Ivan Ristic presenting SSL Pulse at Infosecurity 2012 in London.
The purpose of SSL Pulse is to bring visibility to SSL implementation issues on the Web, and while businesses are starting to fix these issues we can keep track of progress made towards making SSL more robust and widely adopted on the Internet.
SSL Pulse is based on the assessment technology and testing conducted by SSL Labs. The underlying data set draws from the information on about 200,000 SSL web sites that represent the most popular web sites in the world.
We cherry-picked only the most important data points, focusing especially on those aspects where improvements are needed.

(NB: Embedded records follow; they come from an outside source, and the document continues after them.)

With HSE, we obtain for V_O with 2 added H near the a-Al$_{2}$O$_{3}$/a-In$_{3}$GaZn$_{2}$O$_{8}$ interface (5.2 Å into the amorphous Al2O3 from interface 1) (remark: one site in one model; a nearby site is lower; a lower state of another sort isn't counted; a lower structure may be missing; the passivant doesn't stay bonded at the defect; not checked against measurements) an energy gained by binding 2 separate interstitial H atoms from 5.8 Å into a-Al$_{2}$O$_{3}$ (positive if bound), E$_{F}$ at the top of the a-In$_{3}$GaZn$_{2}$O$_{8}$ valence band of -1.04 eV and an interstitial-H binding energy (positive if bound) relative to 2 separate H_i 5.8 Å into amorphous Al$_{2}$O$_{3}$, Fermi energy at the a-In$_{3}$GaZn$_{2}$O$_{8}$ gap center of -1.04 eV.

Crystal; Space group; System; Theory; Result; observed
monoclinic FeMgMo2O8; C2/m; -; r2SCAN+U; "mass per unit volume 4.34 g/cm³; energy relative to competing phases 14 meV atom⁻¹"; -
InVMoO7; R3; -; r2SCAN; "mass per unit volume 3.27 g/cm³; energy relative to competing phases 14 meV atom⁻¹; cohesive energy per atom 5.44 eV per atom"; -
rhombohedral AlHO2; R3m; spin polarization neglected; PBE; "mass per unit volume 3.07 g/cm³; cohesive energy per atom 5.26 eV per atom"; AlHO2 (orthorhombic): density 3.44 g/cm³
rhombohedral BPtTe3; R-3; -; HSE06+D3; "mass per unit volume 9.17 g/cm³; energy relative to competing phases 43 meV atom⁻¹"; -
## tetragonal (P42/nmc) ZrO2 with Er on 18.8% of the cation sites and compensating vacancies on 4.69% of the O sites, stress-free, one quasi-random Zr26Er6O61 cell
r2SCAN+rVV10 results
remark: not checked against measurements; nearer to cubic than to tetragonal
mean high-frequency relative permittivity: 4.88

## tetragonal (P42/nmc) ZrO2 with uncompensated O vacancies on 6.25% of the O sites, σ = 0, Zr32O60 supercell
GGA-PBEsol results
remark: not checked against measurements
mean high-frequency relative permittivity: 7.09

We have so far conducted only one round of testing, but, when the next month’s results become available, we will start to show historic values and hopefully see improvements for each data point.

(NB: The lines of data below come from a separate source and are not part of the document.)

Q: What does transition-state theory on r2SCAN+rVV10 give for the reaction Si3H8(g) + H* → SiH3* + Si2H6(g) (exchange with a surface group; the molecule's Si atom gives one of its own H atoms to the leaving group, and takes the surface's) at a surface Si atom on H-covered Si(001)-2×1 (2.36 nm² cell) (remark: not checked against measurements)?
A: The log₁₀ of the first-order rate constant for reaction from the adsorbed state, in s⁻¹, at 800 °C is 4.0 and the log₁₀ of the first-order rate constant for reaction from the adsorbed state, in s⁻¹, at 1000 °C is 5.4.

Task: estimate the transition-state theory on r2SCAN+rVV10 result for the etch step (*O)3Si(CH3) + HF(g) + H2O(g) → (*O)2SiF(CH3) + *OH + H2O(g) (HF breaking the Si-O back bond, with H2O as the proton's relay) on α-cristobalite SiO2(101) with 4.9 single silanols per nm² (1.63 nm² cell) (remark: this method missed its lab check on barriers; the products lie above the transition state).
Answer: base-10 logarithm of the first-order rate constant in s⁻¹ for reaction of the adsorbed reactant at 25 °C -15.5, base-10 logarithm of the first-order rate constant in s⁻¹ for reaction of the adsorbed reactant at 250 °C -3.5 and base-10 logarithm of the first-order rate constant in s⁻¹ for reaction of the adsorbed reactant at 600 °C 2.9

Task: estimate the transition-state theory on r2SCAN+rVV10 result for the reaction F* + H* → HF(g) (recombinative desorption) at two bonded surface atoms (Ge-F and Ge-H) on H-covered Si(110) surface, apart from the reacting sites (1.25 nm² cell) (remark: this method missed its lab check on barriers).
Answer: log10 of the rate coefficient for crossing the barrier, in s⁻¹, at 400 °C -2.3, log10 of the rate coefficient for crossing the barrier, in s⁻¹, at 600 °C 1.3, log10 of the rate coefficient for crossing the barrier, in s⁻¹, at 800 °C 3.5 and log10 of the rate coefficient for crossing the barrier, in s⁻¹, at 1000 °C 5.1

Simulation summary

Calculations on LaFeAl4 (001) (Pmma, #51) (20.7 Å film) with PBEsol yield a work function φ of 3.17 eV.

Computed values

HF$_{2}$⁻-mediated Si–O bond scission in aqueous Si(OH)$_{3}$-OTi(OH)$_{3}$ (a molecular model of titanium silicate) (associative alternative to the lowest reaction path identified, at 1 M etchant with 3 more explicit waters) was studied in LC-ωPBE-D3(BJ)/SMD//B3LYP-D4 (remark: this method missed its lab check; the metal has fewer neighbors than in many solids, so may react far more easily than its film; the metal may hold too few waters; forms with a further bridge, which can be much lower, were left out), where its overall free-energy barrier ΔG‡ (25 °C, largest climb from the reactants or any earlier minimum) equals 56.6 kJ mol⁻¹.
the bond-cleaving attack of water, assisted by H$_{3}$PO$_{4}$, on the Si–O bond of the SiON cluster model Si(NH$_{2}$)$_{2}$(OH)-OSiH$_{3}$ in the aqueous phase (3 additional explicit H₂O, etchant at 1 mol L⁻¹, associative reaction path) was studied in ωB97M-V/SMD//B3LYP-D4 (remark: this method missed its lab check; the vibrations don't confirm a saddle), where its electronic energy change from the isolated reactants to the first TS (silicon–oxygen bond formation and hydrogen transfer) equals -71.3 kJ mol⁻¹.
dissociative electron attachment to gas-phase Ru(O)H yielding RuO⁻ + H was studied in ωB97M-V//ωB97X-D3(BJ) (remark: not checked against measurements), where its thermodynamic threshold energy at 0 K equals 1.47 eV.
A Zn atom (neighbours O at 1.93, 1.98, 1.99 and 2.02 Å; nearest metal Zn at 3.08 Å) in amorphous 4:2:3 indium-gallium-zinc oxide (pristine structure from quench run 3) was studied in HSE06 ΔSCF on r²SCAN geometries (remark: not checked against measurements; a learned potential made the glass), where its Zn 2p chemical shift in binding energy, referenced to the average of all Zn sites in the defect-free film equals -0.35 eV.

Simulation summary

With DFT-HSE06, we obtain for the point defect Zn_Cu in Al₅CuHf (space group P4/mmm) (substituted fraction x = 1/4) a density of electronic states g(E) within roughly 0.4 eV on either side of the Fermi level of 0.346 states/eV per atom.
With DFT (LDA), we obtain for a (101)-oriented AlAu surface (space group P4/nmm) (thickness t = 8.8 Å) (remark: doubtful: it includes the strain energy of another functional's geometry) a surface energy per unit area of 1.35 J m⁻².
With MACE-MPA-0 (machine-learned potential), we obtain for a (100)-oriented Co₂La₂Mg₃ surface (space group C2/m) (thickness t = 14.9 Å) a surface energy per unit area of 0.58 J m⁻².
In the lab, Cr2B (I4/mcm) shows a = 5.18, c = 4.31 Å (Fe2B type). With DFT-r2SCAN, we obtain for dichromium boride (space group I4/mcm) a cell parameter a of 5.108 angstrom and a lattice parameter c of 4.245 angstrom.
With DFT (LDA), we obtain for Pt₂Se₆Sn (space group P3̄1m) (remark: doubtful) an electron effective mass of 0.54 mₑ.
Calculations on the neutral point defect Vac_Cu in BiCu₂Sc₂ (space group P4/mbm) (pure-element reservoirs, 30-atom supercell) with r2SCAN+rVV10 yield an E_f of 0.63 eV.
With DFT-HSE06, we obtain for TiPt2Al4 (space group R-3m) a calculated E_g of 0.00 eV.
Calculations on a (001)-oriented film of Sn₂Sr₅ (≈8 Å thick, Sn → Pb substitution at the outermost Sn sites) with DFT-HSE06 yield an electron affinity χ of 2.82 eV.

Computed values

* low quartz (silicon dioxide), nearest-neighbor N_O–Al_Si pair, charge 0, spin 1, about C1 symmetry, nucleus: O with 1 Si at 1.58 Å and 1 Al at 1.70 Å, 2.78 Å from the atom with the most spin: r2SCAN on HSE06 geometries (remark: in a test radical the isotropic part was over 25% off the all-electron value) isotropic hyperfine parameter a for ¹⁷O -4.45 MHz, ¹⁷O axial hyperfine parameter b with A∥ = a + 2b -2.54 MHz
* monoclinic HfO2 (P21/c), interstitial O next to interstitial O, charge -1, spin 1/2, about C1 symmetry, nucleus: O with 1 O at 2.01 Å and 3 Hf at 2.08 to 2.25 Å, 2.01 Å from the atom with the most spin: hybrid DFT (HSE06) (remark: this charge is never the stable one) isotropic hyperfine parameter a for ¹⁷O -52.6 MHz, ¹⁷O axial hyperfine parameter b with A∥ = a + 2b -69.2 MHz, ¹⁷O quadrupolar coupling constant CQ -4.41 MHz, EFG asymmetry parameter η 0.35, net unpaired spin inside the atomic Voronoi polyhedron 0.409 electrons, s contribution to the site's PAW-sphere spin magnetisation 0.009 electrons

So what do the results tell us? Looking at the SSL Labs grades, which are designed to sum up the quality of SSL configuration, we can see that about 50% (99,903 sites) got an A, which is a good result. Previous global SSL Labs surveys reported about 33% well-configured sites, which means that more popular sites are better configured.
Unfortunately, many of these A-grade sites (still) support insecure renegotiation (8,522 sites, or 8.5% of the well-configured ones) or are vulnerable to the BEAST attack (72,357 sites, or 72.4% of the well-configured ones).
This leaves us with only 19,024 sites (or 9.59% of all sites) that are genuinely secure at this level of analysis.
The number of sites vulnerable to insecure renegotiation is decreasing at a steady pace, as patches are applied or servers get replaced. The very high number of sites vulnerable to the BEAST attack is worrying, because this problem needs to be addressed in configuration, and that requires awareness, time, and knowledge. Plus, freshly installed systems are equally likely to be vulnerable because of the insecure defaults.
Among other interesting data points, we found only 19 weak private keys in our data. There are also 9 keys that trigger our black list of weak Debian keys. The support for HTTP Strict Transport Security, which is the state of the art configuration for SSL, is at 0.85% (1,697 sites).
As part of this effort, we also published an SSL/TLS Deployment Best Practices guide with clear and concise instructions to help overworked administrators and programmers spend the minimum time possible to deploy a secure site or web application.
In related news, the Trustworthy Internet Movement (TIM) has chosen SSL governance and implementation across the Internet as its first project.